Nothing but the records beneath, reproduced exactly, should appear in the answer.
┄┄┄┄┄┄
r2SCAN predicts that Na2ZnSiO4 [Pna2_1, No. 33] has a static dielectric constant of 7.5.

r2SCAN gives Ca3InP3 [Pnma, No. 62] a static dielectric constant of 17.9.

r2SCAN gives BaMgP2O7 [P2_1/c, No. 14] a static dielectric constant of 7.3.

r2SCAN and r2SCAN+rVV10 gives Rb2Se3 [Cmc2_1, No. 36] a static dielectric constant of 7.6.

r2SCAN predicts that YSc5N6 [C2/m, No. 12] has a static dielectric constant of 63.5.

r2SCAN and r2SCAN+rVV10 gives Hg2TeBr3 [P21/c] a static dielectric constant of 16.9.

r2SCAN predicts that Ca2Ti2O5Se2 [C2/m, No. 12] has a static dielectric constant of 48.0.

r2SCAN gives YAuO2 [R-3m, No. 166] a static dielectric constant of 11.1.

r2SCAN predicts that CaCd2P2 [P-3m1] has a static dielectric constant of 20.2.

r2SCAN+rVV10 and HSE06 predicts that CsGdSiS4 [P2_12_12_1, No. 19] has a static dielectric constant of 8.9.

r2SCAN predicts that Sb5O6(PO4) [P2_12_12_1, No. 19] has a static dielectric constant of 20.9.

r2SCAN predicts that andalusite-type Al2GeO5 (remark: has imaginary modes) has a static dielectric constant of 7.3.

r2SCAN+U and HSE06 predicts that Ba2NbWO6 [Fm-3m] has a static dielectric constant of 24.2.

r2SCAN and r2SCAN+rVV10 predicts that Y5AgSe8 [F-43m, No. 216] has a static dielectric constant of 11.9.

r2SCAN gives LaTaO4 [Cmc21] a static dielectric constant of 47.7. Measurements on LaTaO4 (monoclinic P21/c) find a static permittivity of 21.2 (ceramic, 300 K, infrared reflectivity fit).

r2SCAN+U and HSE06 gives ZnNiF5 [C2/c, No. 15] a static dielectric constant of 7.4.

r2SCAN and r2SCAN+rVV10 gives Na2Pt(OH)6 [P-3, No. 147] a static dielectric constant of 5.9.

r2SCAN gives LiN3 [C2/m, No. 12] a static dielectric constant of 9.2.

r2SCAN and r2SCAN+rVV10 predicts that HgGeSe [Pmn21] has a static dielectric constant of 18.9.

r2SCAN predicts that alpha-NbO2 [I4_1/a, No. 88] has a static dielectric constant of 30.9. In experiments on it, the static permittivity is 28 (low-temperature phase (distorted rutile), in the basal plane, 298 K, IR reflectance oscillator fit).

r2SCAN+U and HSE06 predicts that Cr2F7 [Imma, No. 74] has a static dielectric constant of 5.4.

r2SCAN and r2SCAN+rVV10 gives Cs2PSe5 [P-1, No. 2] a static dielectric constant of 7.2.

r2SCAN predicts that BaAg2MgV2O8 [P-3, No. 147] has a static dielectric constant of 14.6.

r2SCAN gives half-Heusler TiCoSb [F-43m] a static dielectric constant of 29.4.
┄┄┄┄┄┄
_Completed exercise_:
r2SCAN predicts that Na2ZnSiO4 [Pna2_1, No. 33] has a static dielectric constant of 7.5.

r2SCAN gives Ca3InP3 [Pnma, No. 62] a static dielectric constant of 17.9.

r2SCAN gives BaMgP2O7 [P2_1/c, No. 14] a static dielectric constant of 7.3.

r2SCAN and r2SCAN+rVV10 gives Rb2Se3 [Cmc2_1, No. 36] a static dielectric constant of 7.6.

r2SCAN predicts that YSc5N6 [C2/m, No. 12] has a static dielectric constant of 63.5.

r2SCAN and r2SCAN+rVV10 gives Hg2TeBr3 [P21/c] a static dielectric constant of 16.9.

r2SCAN predicts that Ca2Ti2O5Se2 [C2/m, No. 12] has a static dielectric constant of 48.0.

r2SCAN gives YAuO2 [R-3m, No. 166] a static dielectric constant of 11.1.

r2SCAN predicts that CaCd2P2 [P-3m1] has a static dielectric constant of 20.2.

r2SCAN+rVV10 and HSE06 predicts that CsGdSiS4 [P2_12_12_1, No. 19] has a static dielectric constant of 8.9.

r2SCAN predicts that Sb5O6(PO4) [P2_12_12_1, No. 19] has a static dielectric constant of 20.9.

r2SCAN predicts that andalusite-type Al2GeO5 (remark: has imaginary modes) has a static dielectric constant of 7.3.

r2SCAN+U and HSE06 predicts that Ba2NbWO6 [Fm-3m] has a static dielectric constant of 24.2.

r2SCAN and r2SCAN+rVV10 predicts that Y5AgSe8 [F-43m, No. 216] has a static dielectric constant of 11.9.

r2SCAN gives LaTaO4 [Cmc21] a static dielectric constant of 47.7. Measurements on LaTaO4 (monoclinic P21/c) find a static permittivity of 21.2 (ceramic, 300 K, infrared reflectivity fit).

r2SCAN+U and HSE06 gives ZnNiF5 [C2/c, No. 15] a static dielectric constant of 7.4.

r2SCAN and r2SCAN+rVV10 gives Na2Pt(OH)6 [P-3, No. 147] a static dielectric constant of 5.9.

r2SCAN gives LiN3 [C2/m, No. 12] a static dielectric constant of 9.2.

r2SCAN and r2SCAN+rVV10 predicts that HgGeSe [Pmn21] has a static dielectric constant of 18.9.

r2SCAN predicts that alpha-NbO2 [I4_1/a, No. 88] has a static dielectric constant of 30.9. In experiments on it, the static permittivity is 28 (low-temperature phase (distorted rutile), in the basal plane, 298 K, IR reflectance oscillator fit).

r2SCAN+U and HSE06 predicts that Cr2F7 [Imma, No. 74] has a static dielectric constant of 5.4.

r2SCAN and r2SCAN+rVV10 gives Cs2PSe5 [P-1, No. 2] a static dielectric constant of 7.2.

r2SCAN predicts that BaAg2MgV2O8 [P-3, No. 147] has a static dielectric constant of 14.6.

r2SCAN gives half-Heusler TiCoSb [F-43m] a static dielectric constant of 29.4.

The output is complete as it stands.